"All That You Love Will Be Carried Away" is a short story written by Stephen King. The story was originally published in the 29 January 2001 issue of The New Yorker, and was later included in King's own 2002 collection Everything's Eventual.
Summary[]
Alfie Zimmer, a traveling salesman peddling bar code readers and instant dinners, pulls into a Motel 6 in Nebraska for the night. He settles in, and pulls out a revolver, ready to commit suicide because he "couldn’t go on living the way he had been living."
He has a wife, a daughter, and a hobby: recording strange bathroom graffiti which he discovered on his many long, lonely travels. He first started noting down scrawls on the walls that attracted his attention without any reason but then became "fascinated with those messages". Alfie has filled a whole notebook with such gems as "Save Russian Jews, collect valuable prizes" and "Mammon is the king of New Jersey."
In his solitary life of a traveling salesman with only miles and miles of the empty road for his companion those "voices on the walls" became his friends; something to think about during the long drive, something precious and important, something that "spoke" to him.

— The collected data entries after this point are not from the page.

Calculated properties

Compound & System & Functional & Remark & Result \\
\hline
substrate-free ZrO2 film with a thickness of 4 cation layers, cut parallel to the (001) plane of the polar Pca21 crystal & polar axis along c, 1×2 supercell, 1 O²⁻ transferred from the negative to the positive surface per 53 Å² & r²SCAN+rVV10 & not checked against measurements; it may have no barrier to the lower form; only metastable & avg. bond length (cation layer no. 1 from the +P surface) 2.046 Å; avg. bond length (cation layer no. 2 from the +P surface) 2.146 Å; avg. bond length (cation layer no. 3 from the +P surface) 2.157 Å; avg. bond length (cation layer no. 4 from the +P surface) 2.083 Å \\
a free-standing (100) film of 6 cation layers cut from antipolar orthorhombic (Pbca) HfO2 & indexed on a 10.0 × 5.2 × 5.0 Å cell, at -1.5% biaxial strain, bare & r²SCAN+rVV10 & not checked against measurements & mean nearest-neighbor cation–anion distance in cation layer 1 from the face with higher E_vac 2.061 Å; mean nearest-neighbor cation–anion distance in cation layer 2 from the face with higher E_vac 2.093 Å; mean nearest-neighbor cation–anion distance in cation layer 3 from the face with higher E_vac 2.121 Å; mean nearest-neighbor cation–anion distance in cation layer 4 from the face with higher E_vac 2.123 Å; mean nearest-neighbor cation–anion distance in cation layer 5 from the face with higher E_vac 2.117 Å; mean nearest-neighbor cation–anion distance in cation layer 6 from the face with higher E_vac 2.075 Å \\
substrate-free Hf0.5Zr0.5O2 film 8 cation layers thick, cut parallel to the (112) plane of the tetragonal P42/nmc crystal & indexed with a = 3.6 Å, b = 3.6 Å, c = 5.2 Å, alternating Hf/Zr planes, (1×2) surface cell, unpassivated & r²SCAN+rVV10 & not checked against measurements; the film left that phase as it relaxed, and what it became depends on the search & layer-averaged bond length for cation layer 1 (layer 1 outermost, both faces averaged) 2.068 Å; layer-averaged bond length for cation layer 2 (layer 1 outermost, both faces averaged) 2.131 Å; layer-averaged bond length for cation layer 3 (layer 1 outermost, both faces averaged) 2.134 Å; layer-averaged bond length for cation layer 4 (layer 1 outermost, both faces averaged) 2.138 Å \\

Alfie decides that "a shot in the mouth is easier than any living change", but every time he puts the gun in his mouth, he worries that leaving the notebook filled with bizarre ramblings behind will make him seem insane to whomever finds his body. Alfie wants to write a book about the graffiti, even coming up with a great title, but knows "the telling would hurt." While standing in the freezing cold of the winter night, sobbing to himself, Alfie decides on a plan: if the lights of a farmhouse behind the motel reappear through the snow before he counts to 60, he will write the book. If not, he will toss the notebook into the snow, then go inside and shoot himself.
The story closes with Alfie standing near the field outside the motel, starting to count.